Multicomponent interfaced Ag2S@In2S3/Bi2O3 dual Z-scheme with visible light activity for enhanced photocatalytic decontamination of organic pollutants

Abstract

Ternary Ag₂S@In₂S₃/Bi₂O₃ nanocomposite materials were synthesized hydrothermally with varied compositions of Bi₂O₃ (10, 20, 30 wt%) and Ag₂S (1, 3, 5 wt%). The fabricated materials were characterized for structural, morphological, and optical characteristics and utilized for decontaminating a cationic dye, Rhodamine B (RhB) and Ciprofloxacin (CP), under visible light radiance. Ag₂S (3 wt%)@In₂S₃/Bi₂O₃(20 wt%) exhibited the maximum photocatalytic removal efficacy, i.e., 99.95 % in 40 min for RhB and 99.04 % in 140 min for CP, at a higher rate constant of 0.1656 min⁻¹ for RhB and 0.0238 min⁻¹ for CP. The best removal efficiency and rate constant in Ag₂S(3 wt%)@In₂S₃/Bi₂O₃(20 wt%) are mainly ascribed to the highest visible light absorption and formation of double Z-type heterojunctions, which is more effective for light-generated charge separation. Ag₂S (3 wt%) @ In₂S₃/Bi₂O₃(20 wt%) nanocomposite exhibited outstanding stability after five runs with a decrease of 7.88 % and 7.40 % in removal efficacy of RhB and CP respectively. ∙OH and O₂^∙- were major species in photocatalytic degradation, as determined by the study of trapping agents.
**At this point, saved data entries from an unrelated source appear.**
(010)-oriented Nb4CN surface (space group P21/m), d_slab = 6.2 Å by r2SCAN => avg. NN distance r_NN 2.087 Å, film thickness (nucleus to nucleus) 4.611 Å, smallest interatomic separation 2.013 Å
(001)-oriented rutile HfO2 surface, d_slab = 8.0 Å by PBEsol => avg. NN distance r_NN 1.987 Å, film thickness (nucleus to nucleus) 6.354 Å, smallest interatomic separation 1.935 Å
CuAl3 (space group Pm-3m), (111) surface, 6.7 Å film by r2SCAN => avg. NN distance r_NN 2.685 Å, film thickness (nucleus to nucleus) 4.521 Å, smallest interatomic separation 2.640 Å
(10-11)-oriented GeSb2Te4 surface (space group R-3m), d_slab = 11.0 Å by PBEsol => avg. NN distance r_NN 2.824 Å, film thickness (nucleus to nucleus) 10.89 Å, smallest interatomic separation 2.707 Å
PdAl, (110) film, about 9 Å thick, with Ca for the outermost Al by PBEsol => avg. NN distance r_NN 2.603 Å, vertical distance between the top and bottom atoms 8.024 Å, shortest interatomic distance between a substituted site and the remainder of the film 2.813 Å
(010)-oriented AlNbO4 surface (space group Pbcn), d_slab = 16.9 Å by r2SCAN => avg. NN distance r_NN 1.848 Å, film thickness (nucleus to nucleus) 15.73 Å, smallest interatomic separation 1.764 Å
(001)-oriented ordered PdGe0.5Si0.5 surface (space group P21/m), d_slab = 6.3 Å by PBE => avg. NN distance r_NN 2.454 Å, film thickness (nucleus to nucleus) 5.228 Å, smallest interatomic separation 2.417 Å
(010)-oriented MgMnS2 surface (space group Cm), d_slab = 3.6 Å by PBE (remark: not the ground state) => avg. NN distance r_NN 2.391 Å, film thickness (nucleus to nucleus) 2.137 Å, smallest interatomic separation 2.383 Å
(100)-oriented TiPtSi2 surface (space group Pmn21), d_slab = 8.1 Å by PBE => avg. NN distance r_NN 2.521 Å, film thickness (nucleus to nucleus) 6.289 Å, smallest interatomic separation 2.471 Å
(010)-oriented beta-TaNO surface, d_slab = 5.0 Å by PBEsol => avg. NN distance r_NN 1.925 Å, film thickness (nucleus to nucleus) 3.936 Å, smallest interatomic separation 1.877 Å
(110)-oriented Zn3SO2 surface (space group Cmc21), d_slab = 10.4 Å by PBE => avg. NN distance r_NN 2.027 Å, film thickness (nucleus to nucleus) 9.153 Å, smallest interatomic separation 1.901 Å
(110)-oriented VNiSi surface (space group F-43m), d_slab = 7.8 Å by PBE => avg. NN distance r_NN 2.320 Å, film thickness (nucleus to nucleus) 5.949 Å, smallest interatomic separation 2.276 Å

We ran DFT-r2SCAN on a (011)-oriented surface of Ag2AlF6 in P2_1/c, no. 14 (F-terminated, with AgF, F and AgF2 beneath) and found that its F surface-atom displacement along the outward normal, referenced to the slab center is -0.08 angstrom. When a (100)-oriented surface of Ba3Bi4Li4 in Immm, no. 71 (Ba3Bi4Li4-terminated, with Ba3Bi4Li4 beneath) is calculated with r²SCAN+rVV10, the Li surface-atom displacement along the outward normal, referenced to the slab center is 0.17 angstrom and the Bi surface-atom displacement along the outward normal, referenced to the slab center is 0.02 angstrom. We ran DFT-r2SCAN on a (100)-oriented surface of As8Ga7In in F-43m, no. 216 (terminated by half a layer of Ga, with 4 As beneath) and found that its Ga surface-atom displacement along the outward normal, referenced to the slab center is -1.16 angstrom. We ran DFT-r2SCAN on a (001)-oriented surface of CuS2Sm in P2_1/c, no. 14 (terminated by half a layer of S, with Cu beneath) and found that its S surface-atom displacement along the outward normal, referenced to the slab center is -0.05 angstrom. We ran DFT-r2SCAN on a (100)-oriented surface of AgCaSb in Pnma, no. 62 (Ca-terminated, with Ag beneath) (remark: The ionisation energy lies outside the usual range, so it may be wrong) and found that its Ca surface-atom displacement along the outward normal, referenced to the slab center is -0.32 angstrom. We ran DFT-r2SCAN on a (102)-oriented surface of Ga2MgN4Si in I-42m, no. 121 (Ga2MgN4Si-terminated, with Ga2MgN4Si beneath) and found that its N surface-atom displacement along the outward normal, referenced to the slab center is 0.01 angstrom, its Si surface-atom displacement along the outward normal, referenced to the slab center is -0.31 angstrom, its Ga surface-atom displacement along the outward normal, referenced to the slab center is -0.22 angstrom and its Mg surface-atom displacement along the outward normal, referenced to the slab center is 0.03 angstrom. When a (101)-oriented surface of B2Co2Er in I4/mmm, no. 139 (B-terminated, with Co beneath) is calculated with DFT-r2SCAN, the B surface-atom displacement along the outward normal, referenced to the slab center is -0.14 angstrom. We ran DFT-r2SCAN on a (001)-oriented surface of Hf2InPt2Sb in I-42d, no. 122 (terminated by half a layer of Pt, with Hf2InSb beneath) and found that its Pt surface-atom displacement along the outward normal, referenced to the slab center is -0.37 angstrom. We ran r²SCAN+rVV10 on a (101)-oriented surface of Al2PSb in I-42d, no. 122 (terminated by half a layer of Al, with Sb beneath) and found that its Al surface-atom displacement along the outward normal, referenced to the slab center is -0.74 angstrom. When a (001)-oriented surface of LaPt in Cmcm, no. 63 (terminated by half a layer of LaPt, with LaPt beneath) is calculated with DFT-r2SCAN, the La surface-atom displacement along the outward normal, referenced to the slab center is -0.28 angstrom and the Pt surface-atom displacement along the outward normal, referenced to the slab center is -0.28 angstrom. When a (100)-oriented surface of CaLa2O4 in Pnma, no. 62 (terminated by half a layer of Ca, with O beneath) is calculated with DFT-r2SCAN, the Ca surface-atom displacement along the outward normal, referenced to the slab center is -0.23 angstrom. We ran DFT-r2SCAN on a (010)-oriented surface of Al2NiY in Cmcm, no. 63 (Y-terminated, with 2 Al beneath) and found that its Y surface-atom displacement along the outward normal, referenced to the slab center is -0.17 angstrom.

Computed values

We ran r²SCAN+rVV10 on La8P3Se4S in R-3m and found that its volume is 27.6 Å³/atom. We ran DFT-r2SCAN on RbGaH2AsO4F3 in C2/c and found that its energy above hull is 0.0 meV/atom, its cohesive energy is 4.08 eV/atom and its density is 3.66 g/cm³. When NH$_4$AgMoS$_4$ in #82 is calculated with r²SCAN+rVV10, the electron mass (in the ab plane) is 1.9 m_e and the electron mass (along c) is 2.8 m_e. When Ge$_{14}$Si$_{17}$P in #6 is calculated with DFT-r2SCAN, the energy of formation is 0.02 eV/atom. We ran DFT-r2SCAN on TaLaN$_3$ in #12 and found that its mean Bader basin volume (La) is 20.6 Å³, its mean Bader basin volume (Ta) is 12.2 Å³ and its mean Bader basin volume (N) is 15.8 Å³. When CaLaCu2Ge4 in Amm2 is calculated with DFT-r2SCAN, the nearest neighbours (Cu–Ge) is 2.37 Å, the nearest neighbours (Ca–Ge) is 3.21 Å and the nearest neighbours (La–Ge) is 3.22 Å. When Pt$_6$MgSc in #123 is calculated with DFT-r2SCAN, the states at the Fermi level per eV per atom of its element (Sc 3d) is 0.34 and the states at the Fermi level per eV per atom of its element (Pt 5d) is 0.84. When Ni5SnS in P4/mmm is calculated with DFT-r2SCAN, the width of hyperbolic range is 0.00 eV and the mean interband ε2 from 800 to 2500 nm is 37. When Y3Mg2Cu3 in P63/mcm is calculated with DFT-r2SCAN, the nearest neighbours (Y–Cu) is 2.81 Å and the nearest neighbours (Mg–Mg) is 2.84 Å. When SrAu2Br8 in I422 is calculated with DFT-r2SCAN, the r2SCAN gap without the coupling is 0.88 eV. We ran r²SCAN+rVV10 on InScZnTe$_3$ in #62 and found that its mean Bader charge (Zn) is 0.49 e, its mean Bader charge (Sc) is 1.69 e, its mean Bader charge (In) is 0.60 e and its mean Bader charge (Te) is -0.92 e. When RbTlNiCl6 in P312 is calculated with r²SCAN+U+rVV10, the quadrupole coupling size (Cl) is 23.2 MHz and the highest NQR line (Cl) is 12.7 MHz.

The photocatalyst follows a dual Z-scheme scheme for charge transfer and RhB and CP degradation. The electrochemical analysis was carried out by Cyclic Voltammetry and EIS, which supported a smaller charge resistance after the nanocomposite’s formation. Ag₂S@In₂S₃/Bi₂O₃ heterostructures nanocomposites can be used as an effective photocatalyst for decontaminating organic pollutants from wastewater water.